All of this is wrong for the story and the characters, and sort of inexplicable. And then this happens.


Ugh.

You want to write a story about a barely talented Broadway playwright who goes to Hollywood and falls on his face because he didn't have the talent he thought he did, fine. You want to write a horror movie, you know, also fine. But shuffling back and forth like this isn't cute or clever. It's just annoying.

In the above clip, the Goodman character is trailed by fire and shoots down two policemen while shouting "I'll show you the life of the mind!" over and over again. So, you know, what does that mean? Is this a fantasy sequence in the head of Tutturo's character, meant to represent the tumultuous inner life of an artist? Who knows? Is the Goodman character, then, even real? Is the Hotel Earle?

Barton Fink apologists point to these unanswerable questions as proof that it's completely open to interpretation. Well, what's good about that? Despite what a legion of surrealistic movie fans will tell you, confusing does not mean good. It means confusing.

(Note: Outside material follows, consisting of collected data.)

Simulation summary

| formula | symmetry | system | functional | remark | result |
|---|---|---|---|---|---|
| AlPd6Te | P4/mmm | on the lattice of ScPd6Te | PBEsol | - | density of states within about 0.2 eV of the Fermi level 0.624 states/eV per atom; shear modulus (Hill average) 43.81 GPa; Young's modulus (Hill average) 119.5 GPa; elastic constant C11 192.7 GPa; elastic constant C12 124.7 GPa; elastic constant C13 123.4 GPa |
| C15H26O3S | P1 | at p = 0.5 GPa | rVV10 | - | theoretical band gap 4.20 eV |
| HfTi2Zn2Al2 | C2/m | +0.75% (001) biaxial strain | HSE06 | - | theoretical band gap 0.00 eV |
| SbNS2Cl6 | Immm | - | G0W0+BSE | - | binding energy of the lowest direct exciton 2.211 eV; energy of the lowest bright exciton 4.008 eV |
| Au2AlGaO4 | R-3m | - | HSE06 | - | formation energy -1.55 eV per atom |
| La2AsBi | P4/mmm | - | BLYP | - | elastic constant C33 111.0 GPa; elastic constant C44 23.58 GPa; Poisson's ratio (Hill average) 0.239; longitudinal speed of sound in a polycrystal 3.718 km/s; transverse speed of sound in a polycrystal 2.177 km/s; elastic Debye temperature 219.0 K |
| Na2LaSbTe3S | Pm | - | AM05 | doubtful: it includes the strain energy of another functional's geometry | formation energy -1.00 eV per atom |
| Mo2Cr3C2 | C2/m | - | SevenNet-l3i5 (machine-learned potential) | - | shear modulus (Hill average) 108.6 GPa; Young's modulus (Hill average) 290.5 GPa; Poisson's ratio (Hill average) 0.337; longitudinal speed of sound in a polycrystal 7.270 km/s; transverse speed of sound in a polycrystal 3.606 km/s; elastic Debye temperature 549.2 K |
| NbRu2Zn | Fm-3m | using the WRu2Zn cell parameters | HSEsol | - | bulk modulus 296 GPa |
| Cu4CdSi2S7 | C2 | - | MACE-MPA-0 (machine-learned potential) | - | formation energy -0.49 eV per atom |
| Ga5N2P2As | C2221 | - | GLLB-SC | - | hole mass (harmonic mean over directions) 0.223 m_e |
| Sr3Ru2O7 | I4/mmm | +3.6% shear strain between [110] and [001] | r2SCAN | - | density of states within about 0.4 eV of the Fermi level 0.258 states/eV per atom; spin polarisation near the Fermi level -82.50 %; largest spin moment on one atom 1.251 μB; energy relative to the unstrained cell 3.563 meV/atom; shear stress 2.414 GPa |
| In3Ga4P4As3 | R3m | - | SevenNet-l3i5 (machine-learned potential) | - | elastic constant C44 29.21 GPa; Poisson's ratio (Hill average) 0.264; Vickers hardness (empirical estimate) 4.889 GPa; longitudinal speed of sound in a polycrystal 4.630 km/s; transverse speed of sound in a polycrystal 2.622 km/s; elastic Debye temperature 298.9 K |
| FeIr3Ni2 | Cmmm | using the FeCo3Ni2 cell parameters | r2SCAN | - | bulk modulus 528 GPa |
| Zr4TaGe3 | I4/mcm | - | PET-OMat-S (machine-learned potential) | - | formation energy -0.72 eV per atom |
| Y2NiPdSn | Imm2 | - | PET-OMat-S (machine-learned potential) | - | bulk modulus 88 GPa |
| Ga5Sb2AsTe3 | Pmm2 | - | PET-OMAD-S (machine-learned potential) | - | bulk modulus 36 GPa |
| CAsF5N2OSe2 | P21/c | - | N12 | doubtful | hole mass (harmonic mean over directions) 7.851 m_e |
| ordered Pd4Te0.5S0.5 | P-4 | - | PBEsol | - | volume 15.5 Å³ per atom |
| ordered Hf0.25Zr0.75P | P-6m2 | - | r2SCAN | - | density of states within about 0.4 eV of the Fermi level 0.298 states/eV per atom; energy relative to the P3m1 order 0.020 meV/atom |
| KRb3Li4Te4 | Pmm2 | - | GW (G₀W₀@r²SCAN) | - | theoretical band gap 3.82 eV |
| TiSi2-type RuAl2 | - | - | sX-LDA | - | theoretical smallest direct gap 1.408 eV |
| Y6FeO12 | R-3 | - | r2SCAN | - | density of states within about 0.4 eV of the Fermi level 0.384 states/eV per atom; spin polarisation near the Fermi level -47.99 % |
| Au4NiCd | P4/mmm | - | MACE-MPA-0 (machine-learned potential) | - | shear modulus (Hill average) 21.00 GPa; Young's modulus (Hill average) 59.45 GPa; elastic constant C11 124.2 GPa; elastic constant C12 107.4 GPa; elastic constant C13 116.3 GPa; elastic constant C33 137.5 GPa |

| crystal | symmetry | functional | result |
|---|---|---|---|
| Mg6PtGa | I4/mmm | DFT-r2SCAN | reflectance at a wavelength of 450 nm 77 %; reflectance at a wavelength of 550 nm 82 %; reflectance at a wavelength of 633 nm 82 %; reflectance at a wavelength of 650 nm 81 % |
| Rh2PtCu | No. 160 | DFT-r2SCAN | unscreened Drude plasma frequency ħω_p 6.76 eV; minimum unscreened plasma energy over polarizations 5.20 eV; plasmonic FOM (−Re ε/Im ε) at 633 nm 0.95; total solar absorptance of an opaque surface 20 %; visible light transmission (VLT) through a 10 nm film 15 %; width of the energy range where the principal components of Re ε differ in sign 0.00 eV |
| MgTi3N | Cmcm | DFT-r2SCAN | worst-axis resistivity scaling figure of merit ρ0 × λ 33.1 ×10⁻¹⁶ Ω m² |
| LaIrSb2 | No. 65 | r2SCAN+rVV10 | reflectance at a wavelength of 450 nm 45 %; reflectance at a wavelength of 550 nm 46 %; reflectance at a wavelength of 633 nm 49 %; reflectance at a wavelength of 650 nm 49 % |
| calcium metagermanate | No. 88 | DFT-HSE06 | calculated direct gap Eg^dir 4.65 eV; calculated band gap including spin-orbit coupling 4.58 eV |
| Y3RuSi2 | No. 62 | DFT-r2SCAN | principal component of the electric field gradient at the ruthenium site 13.4 ×10²¹ V/m²; Ru-site field-gradient asymmetry parameter 0.08; abs(CQ) for Ru 149 MHz; highest nuclear quadrupole resonance frequency of ruthenium 44.7 MHz |
| NaZnRhF6 | No. 163 | DFT-r2SCAN | effective mass of electrons 24.00 m_e |
| Sc6AsTe3Se2 | C2/m | DFT-r2SCAN | ε1 at 633 nm 0.81; imaginary part of the dielectric function at 633 nm 5.7 |
| Cu2FeSiSe4 | No. 121 | DFT-r2SCAN | Weiss temperature -81 K |
| BaPdThTe3 | No. 63 | r2SCAN+rVV10 | average Bader volume of Ba 27.9 Å³; average Bader volume of Pd 23.1 Å³; average Bader volume of Th 23.2 Å³; average Bader volume of Te 38.8 Å³ |
| ZrCoB4 | No. 55 | DFT-r2SCAN | number of electrons in occupied 4d states per Zr atom 2.9; EF-referenced center of mass of the occupied Zr 4d partial DOS -4.35 eV; number of electrons in occupied 3d states per Co atom 7.8; EF-referenced center of mass of the occupied Co 3d partial DOS -2.62 eV; number of electrons in occupied 2p states per B atom 2.6; EF-referenced center of mass of the occupied B 2p partial DOS -5.56 eV |
| SrZnS2 | No. 62 | DFT-r2SCAN | bulk modulus B 45 GPa |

In a very real sense, a movie is a contract between it's makers and it's audience. When the movie starts, it tells the audience what it's going to be like, and it's duty, as William Goldman said, is to "give the audience what it wants, but in a way it doesn't expect."

Surrealistic movies like Barton Fink (and 8 and 1/2, which was left off my list for similar reasons) are an affront to that idea.